Problem details
List every full date, with day, month and year, that appears in the court judgment below.

Reading text
%%
Skip to Main Content

Find Case LawBeta

Judgments and decisions from 2001 onwards

D Morgan Plc v Mace & Jones (a firm) & Anor

[2010] EWHC 697 (TCC)

Neutral Citation Number: [2010] EWHC 697 (TCC)
Case No: HQ08X04531
IN THE HIGH COURT OF JUSTICE
QUEEN'S BENCH DIVISION
TECHNOLOGY AND CONSTRUCTION COURT

St. Dunstan’s House

133-137 Fleet Street

London EC4A 1HD

Date: Tuesday, 23rd March 2010

Before:

MR. JUSTICE COULSON

Between:

D. MORGAN PLC

Claimant

- and -

(1) MACE & JONES (a firm)

(2) JOHN HOGGETT QC

Defendants

MS. NATHALIE LIEVEN QC (instructed by SLS Solicitors) for the Claimant

MR. JOHN JOLLIFFE (instructed by Beachcroft LLP) for the 1st Defendant

MR. JOHN GREENBOURNE (instructed by Messrs. CMS CameronMcKenna LLP) for the 2nd Defendant

Judgment

MR. JUSTICE COULSON:

1.

In this action, the claimants are pursuing a claim for in excess of £60 million by way of damages, arising out of what they say was negligent advice given by the defendants on various planning issues concerning Bold Heath Quarry in St. Helens. The claimants have failed to comply with an order made by Ramsey J requiring them to serve a forensic accountants’ report by 26th February 2010. They seek retrospectively to extend time for the service of such a report until 8th May 2010. The defendants seek an unless order that the report be provided within 14 days.

2.

The subject matter of these proceedings is of some antiquity, going back as far as 1992, and dealing with a whole series of events relating to the Quarry over the next 10 years. The claim was originally issued in the Chester District Registry on 1st April 2003 but, at the claimants’ request, it was repeatedly stayed. On 29th February 2008 the claimants were ordered to provide a Schedule of Loss.

3.
%%
Data below
%%
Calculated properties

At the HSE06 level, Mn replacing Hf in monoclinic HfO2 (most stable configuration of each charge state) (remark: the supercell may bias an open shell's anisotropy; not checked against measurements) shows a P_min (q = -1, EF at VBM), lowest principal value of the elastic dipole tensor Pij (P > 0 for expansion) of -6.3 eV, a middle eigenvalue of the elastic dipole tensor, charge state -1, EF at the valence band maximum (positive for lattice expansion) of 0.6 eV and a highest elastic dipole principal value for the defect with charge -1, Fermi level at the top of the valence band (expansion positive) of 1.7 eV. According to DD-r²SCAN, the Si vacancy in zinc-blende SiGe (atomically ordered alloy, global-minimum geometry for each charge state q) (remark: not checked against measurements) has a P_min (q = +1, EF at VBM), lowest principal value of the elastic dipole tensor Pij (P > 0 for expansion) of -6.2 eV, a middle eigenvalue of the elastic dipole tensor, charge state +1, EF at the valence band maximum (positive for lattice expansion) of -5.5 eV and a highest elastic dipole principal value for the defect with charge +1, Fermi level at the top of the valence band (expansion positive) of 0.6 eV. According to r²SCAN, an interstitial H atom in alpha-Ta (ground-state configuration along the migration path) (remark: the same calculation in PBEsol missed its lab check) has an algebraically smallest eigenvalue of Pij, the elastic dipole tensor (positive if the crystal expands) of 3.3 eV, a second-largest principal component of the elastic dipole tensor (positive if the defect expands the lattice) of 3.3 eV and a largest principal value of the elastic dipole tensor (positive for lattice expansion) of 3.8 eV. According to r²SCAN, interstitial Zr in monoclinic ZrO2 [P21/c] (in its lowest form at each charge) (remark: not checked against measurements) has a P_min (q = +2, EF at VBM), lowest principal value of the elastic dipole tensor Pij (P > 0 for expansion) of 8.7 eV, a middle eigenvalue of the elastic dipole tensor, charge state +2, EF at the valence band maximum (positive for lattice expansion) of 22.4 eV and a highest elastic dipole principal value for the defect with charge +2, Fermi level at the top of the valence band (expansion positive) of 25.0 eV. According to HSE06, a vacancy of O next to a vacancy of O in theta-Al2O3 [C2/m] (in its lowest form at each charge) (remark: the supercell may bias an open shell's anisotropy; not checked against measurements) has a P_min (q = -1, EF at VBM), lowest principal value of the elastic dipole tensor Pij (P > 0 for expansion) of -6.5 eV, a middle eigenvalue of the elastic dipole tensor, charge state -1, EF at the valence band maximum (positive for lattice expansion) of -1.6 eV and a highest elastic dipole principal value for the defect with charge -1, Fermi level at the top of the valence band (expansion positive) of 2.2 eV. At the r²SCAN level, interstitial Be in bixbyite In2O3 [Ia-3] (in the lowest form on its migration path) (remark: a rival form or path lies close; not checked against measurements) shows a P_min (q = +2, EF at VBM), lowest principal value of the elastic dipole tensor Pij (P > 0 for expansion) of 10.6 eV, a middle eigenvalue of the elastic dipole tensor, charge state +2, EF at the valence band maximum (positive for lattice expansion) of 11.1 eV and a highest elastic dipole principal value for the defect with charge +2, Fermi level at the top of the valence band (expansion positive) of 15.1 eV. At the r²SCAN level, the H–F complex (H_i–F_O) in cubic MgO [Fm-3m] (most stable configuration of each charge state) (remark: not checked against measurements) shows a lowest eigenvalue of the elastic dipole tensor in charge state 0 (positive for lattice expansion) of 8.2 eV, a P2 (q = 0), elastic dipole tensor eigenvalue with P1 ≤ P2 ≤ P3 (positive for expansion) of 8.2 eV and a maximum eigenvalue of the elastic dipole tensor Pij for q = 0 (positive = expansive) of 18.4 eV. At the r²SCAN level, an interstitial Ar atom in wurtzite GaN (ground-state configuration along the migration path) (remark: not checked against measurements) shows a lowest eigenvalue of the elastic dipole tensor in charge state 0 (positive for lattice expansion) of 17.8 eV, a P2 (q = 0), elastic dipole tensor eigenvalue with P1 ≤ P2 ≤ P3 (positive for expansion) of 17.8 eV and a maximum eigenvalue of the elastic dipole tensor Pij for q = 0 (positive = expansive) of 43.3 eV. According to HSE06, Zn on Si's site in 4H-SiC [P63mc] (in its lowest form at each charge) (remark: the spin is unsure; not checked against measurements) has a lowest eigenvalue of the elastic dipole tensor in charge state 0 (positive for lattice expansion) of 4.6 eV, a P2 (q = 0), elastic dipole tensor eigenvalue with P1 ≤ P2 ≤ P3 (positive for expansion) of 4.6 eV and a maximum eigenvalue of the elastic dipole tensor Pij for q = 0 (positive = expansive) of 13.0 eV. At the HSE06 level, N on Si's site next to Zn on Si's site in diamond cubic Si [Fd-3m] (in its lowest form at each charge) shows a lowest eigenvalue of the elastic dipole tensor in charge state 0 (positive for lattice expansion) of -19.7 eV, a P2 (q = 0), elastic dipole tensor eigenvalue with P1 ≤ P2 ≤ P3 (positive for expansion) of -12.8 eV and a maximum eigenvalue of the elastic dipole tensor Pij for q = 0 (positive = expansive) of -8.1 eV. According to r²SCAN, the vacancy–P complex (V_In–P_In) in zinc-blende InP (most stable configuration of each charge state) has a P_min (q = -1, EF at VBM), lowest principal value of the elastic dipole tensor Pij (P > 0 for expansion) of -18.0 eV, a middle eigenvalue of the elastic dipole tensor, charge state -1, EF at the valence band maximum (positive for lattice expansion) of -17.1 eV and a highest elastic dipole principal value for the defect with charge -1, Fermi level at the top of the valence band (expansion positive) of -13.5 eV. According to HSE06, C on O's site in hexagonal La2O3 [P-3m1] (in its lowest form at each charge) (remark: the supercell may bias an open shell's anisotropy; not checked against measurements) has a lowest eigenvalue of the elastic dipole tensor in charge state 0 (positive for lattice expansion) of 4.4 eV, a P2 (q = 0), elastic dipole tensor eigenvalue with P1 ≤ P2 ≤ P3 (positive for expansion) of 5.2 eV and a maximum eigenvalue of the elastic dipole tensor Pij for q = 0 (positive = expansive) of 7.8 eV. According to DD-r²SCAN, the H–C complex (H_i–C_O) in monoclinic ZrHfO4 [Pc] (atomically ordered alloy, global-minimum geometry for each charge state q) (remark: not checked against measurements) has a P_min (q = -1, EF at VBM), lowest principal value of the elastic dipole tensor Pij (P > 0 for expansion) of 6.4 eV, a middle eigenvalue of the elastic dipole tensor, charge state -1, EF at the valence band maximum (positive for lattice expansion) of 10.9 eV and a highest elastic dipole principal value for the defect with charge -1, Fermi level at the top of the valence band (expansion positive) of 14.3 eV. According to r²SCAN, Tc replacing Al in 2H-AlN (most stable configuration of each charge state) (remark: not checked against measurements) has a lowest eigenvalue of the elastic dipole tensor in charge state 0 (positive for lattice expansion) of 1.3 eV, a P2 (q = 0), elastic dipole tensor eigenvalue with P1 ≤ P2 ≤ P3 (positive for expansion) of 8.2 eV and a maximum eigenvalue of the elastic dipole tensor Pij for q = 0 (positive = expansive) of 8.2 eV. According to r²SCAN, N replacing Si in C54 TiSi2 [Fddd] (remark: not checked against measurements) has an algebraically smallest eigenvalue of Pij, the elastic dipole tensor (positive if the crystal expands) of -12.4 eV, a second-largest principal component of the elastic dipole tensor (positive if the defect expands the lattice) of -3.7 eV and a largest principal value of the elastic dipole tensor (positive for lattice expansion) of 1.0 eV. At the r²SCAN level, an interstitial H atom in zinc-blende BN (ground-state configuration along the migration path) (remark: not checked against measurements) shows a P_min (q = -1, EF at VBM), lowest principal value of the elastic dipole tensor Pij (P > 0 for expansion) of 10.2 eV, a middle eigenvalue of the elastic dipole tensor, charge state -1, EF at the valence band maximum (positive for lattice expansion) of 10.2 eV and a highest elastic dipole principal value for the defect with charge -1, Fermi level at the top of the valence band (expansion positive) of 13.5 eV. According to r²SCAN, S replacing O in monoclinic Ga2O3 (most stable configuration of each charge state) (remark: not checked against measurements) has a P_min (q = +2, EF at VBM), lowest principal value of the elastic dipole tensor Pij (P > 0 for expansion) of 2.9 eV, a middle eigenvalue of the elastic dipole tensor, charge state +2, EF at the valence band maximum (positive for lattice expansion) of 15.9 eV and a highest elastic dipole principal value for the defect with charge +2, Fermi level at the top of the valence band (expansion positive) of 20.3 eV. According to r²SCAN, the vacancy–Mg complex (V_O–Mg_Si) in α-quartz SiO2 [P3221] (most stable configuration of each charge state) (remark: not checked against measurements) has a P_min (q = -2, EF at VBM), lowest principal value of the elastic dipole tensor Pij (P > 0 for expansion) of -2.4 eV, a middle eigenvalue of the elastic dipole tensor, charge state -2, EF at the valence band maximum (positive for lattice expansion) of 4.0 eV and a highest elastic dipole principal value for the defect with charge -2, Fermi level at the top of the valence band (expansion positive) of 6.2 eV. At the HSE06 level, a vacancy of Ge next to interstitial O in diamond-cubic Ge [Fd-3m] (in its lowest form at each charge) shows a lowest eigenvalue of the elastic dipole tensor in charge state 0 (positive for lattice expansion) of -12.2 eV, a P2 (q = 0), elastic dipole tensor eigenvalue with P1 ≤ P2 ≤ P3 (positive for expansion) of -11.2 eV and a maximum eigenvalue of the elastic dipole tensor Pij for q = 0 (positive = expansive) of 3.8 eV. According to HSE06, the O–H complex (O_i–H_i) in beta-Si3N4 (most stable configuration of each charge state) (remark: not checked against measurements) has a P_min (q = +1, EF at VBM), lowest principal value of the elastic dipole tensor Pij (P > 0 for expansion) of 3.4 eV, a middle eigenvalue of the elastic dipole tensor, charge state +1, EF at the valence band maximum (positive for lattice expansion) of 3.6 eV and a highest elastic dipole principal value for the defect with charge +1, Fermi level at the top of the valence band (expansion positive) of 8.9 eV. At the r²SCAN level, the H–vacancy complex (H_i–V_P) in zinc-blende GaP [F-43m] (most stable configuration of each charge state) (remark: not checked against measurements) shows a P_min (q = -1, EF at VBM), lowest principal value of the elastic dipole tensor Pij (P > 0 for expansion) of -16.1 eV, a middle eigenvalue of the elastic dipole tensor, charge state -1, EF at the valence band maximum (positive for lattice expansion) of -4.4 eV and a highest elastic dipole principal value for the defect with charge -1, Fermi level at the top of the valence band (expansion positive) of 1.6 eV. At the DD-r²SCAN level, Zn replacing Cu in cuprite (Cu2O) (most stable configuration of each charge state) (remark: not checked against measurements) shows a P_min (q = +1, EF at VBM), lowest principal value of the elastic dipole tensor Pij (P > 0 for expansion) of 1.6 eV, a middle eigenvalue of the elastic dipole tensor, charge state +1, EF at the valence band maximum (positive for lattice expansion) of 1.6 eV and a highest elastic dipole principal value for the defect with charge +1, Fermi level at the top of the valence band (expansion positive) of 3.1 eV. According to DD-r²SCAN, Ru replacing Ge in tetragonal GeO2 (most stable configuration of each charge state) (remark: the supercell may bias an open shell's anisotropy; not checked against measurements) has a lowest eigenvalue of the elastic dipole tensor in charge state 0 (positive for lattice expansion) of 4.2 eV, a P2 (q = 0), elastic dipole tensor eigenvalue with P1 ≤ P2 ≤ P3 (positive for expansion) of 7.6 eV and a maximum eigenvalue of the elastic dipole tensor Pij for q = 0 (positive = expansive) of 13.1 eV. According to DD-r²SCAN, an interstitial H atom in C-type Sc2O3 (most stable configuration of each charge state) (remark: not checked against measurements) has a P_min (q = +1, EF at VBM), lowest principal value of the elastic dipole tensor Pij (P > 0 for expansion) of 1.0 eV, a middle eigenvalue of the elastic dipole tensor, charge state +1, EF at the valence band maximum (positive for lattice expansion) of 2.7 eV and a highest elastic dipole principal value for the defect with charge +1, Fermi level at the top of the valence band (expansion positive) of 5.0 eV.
%%
Written answer
Tuesday, 23rd March 2010
26th February 2010
8th May 2010
1st April 2003
29th February 2008